Integral Journalism could balance objective facts with subjective perceptions by gathering a number of different expert perspectives, and then attempting to determine the common ground and points of departure between the different points of view.
Isolating these points of departure would allow an Integral Journalist to discover the differing assumptions that are causing the differing points of view. By making these assumptions more transparent, then the journalist could provide the audience with enough information to further investigate which assumptions they agree or disagree with.
If one or both of the assumptions can be disproved with a set of objective facts, then the journalist could present those facts either within the journalistic piece or within a set of footnotes located on a supplementary website.
The paradigm of Integral Journalism could provide the framework that would mandate that journalists to adhere to the high standards of objective news reporting while at the same time permitting the journalist to subjectively adjudicate the facts when they see fit.
But this journalistic adjudication process should also have a certain amount of transparency by using principles of open-source content development. As much of the source material that the journalist uses to come to their judgment should be made available online so that the audience can investigate and create their own meaning (More on the logistics of this can be found at Democratize the Media).
Integral Journalism would bring more transparency to the decision-making process of the newsmaking process but also within the policy-making process of the government. Transparency would be the key component of integrating the best aspects of objective journalistic standards with the insights from editorial subjective judgments.

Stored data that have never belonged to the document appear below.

Simulation summary

MgRh6P4 [P-6m2], under biaxial strain of +2% in the (0001) plane by PBEsol → atomic volume 13.7 Å³/atom [experimental value: unstrained MgRh6P4 (P-6m2): volume = 13.69 Å³/atom (diffraction)]
Ga2Al2N3As [P3m1] by PBEsol → density of states within about 0.2 eV of the Fermi energy 0.139 states/eV per atom
Fe2Ag3Cu2Ga [Pmmm] by PET-OMat-S (machine-learned potential) → K0 107 GPa
L10 NiFe [P4/mmm], under biaxial strain of -4.5% in the (001) plane by r2SCAN → atomic volume 10.6 Å³/atom [experimental value: unstrained NiFe (P4/mmm): volume = 11.49 Å³/atom (diffraction)]
Ba3Ti4Mn2O15 [C2/m] by r2SCAN → maximum spin magnetic moment on a single atom 2.840 μB
InB3P4 [P-43m], in the GaB3P4 lattice by PBE → K0 160 GPa
Fe3Co8Pd [P2/m] by PBEsol → shortest bond length from Pd to its first coordination sphere 2.501 Å, first-shell Pd bond distance (max.) 2.556 Å
HgP2 [P21/c], on the lattice of ZnP2 by r2SCAN → mean nearest-neighbour (NN) spacing 2.217 Å, average distance from the Hg site to its 4 nearest neighbors 2.526 Å
K4BePAs [R3m], under +2.25% shear between [1-100] and [0001] by GLLB-SC (remark: doubtful) → reciprocal of the direction-averaged inverse hole effective mass 3.551 m₀
ScInO3 [R3c] by PW91 → atomic volume 12.7 Å³/atom
wurtzite InP [P63mc] by GW (G0W0 from LDA) → calculated Eg (direct) 1.037 eV [experimental value: InP (P63mc): band gap = 1.42 eV (nanostructure, 300 K, photoluminescence)]
MnRuAs [P-62m], at 4.5 GPa by PBEsol → density of states within about 0.2 eV of the Fermi energy 0.548 states/eV per atom, spin polarization near EF -25.34 %, maximum spin magnetic moment on a single atom 3.472 μB
InAg7O4 [P2/m] by PBE+D3(BJ) → atomic volume 18.3 Å³/atom
ordered SrHf0.5Ti0.5O3 [Amm2], under biaxial strain of -2% in the (001) plane by LDA → reciprocal of the direction-averaged inverse hole effective mass 1.429 m₀
ordered WSe0.5Te1.5, 2D form, biaxial strain ε∥ = -0.75% by PBEsol → E_strained − E_unstrained 2.016 meV/atom, mean in-plane stress (σxx + σyy)/2 (negative in compression) -1.118 N/m
ordered Sn0.25Ge0.75O2 [Cmmm], -3% uniaxial strain parallel to [001] by PBE (remark: doubtful) → orientationally averaged electronic relative permittivity εr,∞ 4.524, long-wavelength index of refraction (isotropic average) 2.127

INTEGRAL JOURNALSIM VS NEWSPAPER EDITORIALS
Some would argue that newspaper editorials already attempt to adjudicate the facts. But newspaper editorials also don't usually seek out a large number of expert perspectives on a given topic, and then sift through these perspectives in a comprehensive way.
They also don't usually illuminate the differences within the different partisan assumptions or very often challenge the framing of issues when the Democrats or Republicans agree.
The range of framing options for a public policy issue are still mostly set by the Democratic or Republican Party. Sometimes both perspectives can be right or both can be wrong -- or most often both perspectives are half-right and half-wrong.
An Integral Journalist could introduce competing hypothesis that could provide alternative explanations for current affair events when the Democrats and Republicans happen to agree. (See Steps #2, 3 and 4 in Democratize the Media.) These hypotheses could come from non-governmental organizations and have a non-partisan or transpartisan perspective.
Newspaper editorials already attempt to conduct a non-partisan adjudication of the facts, but they do not break into the transpartisan realm very often. They also do not incorporate the principles of transparency or open-source content development.
(NOTE: These are some brainstroming thoughts that resulted from writing an e-mail I sent off to someone affiliated with Integral Politics.)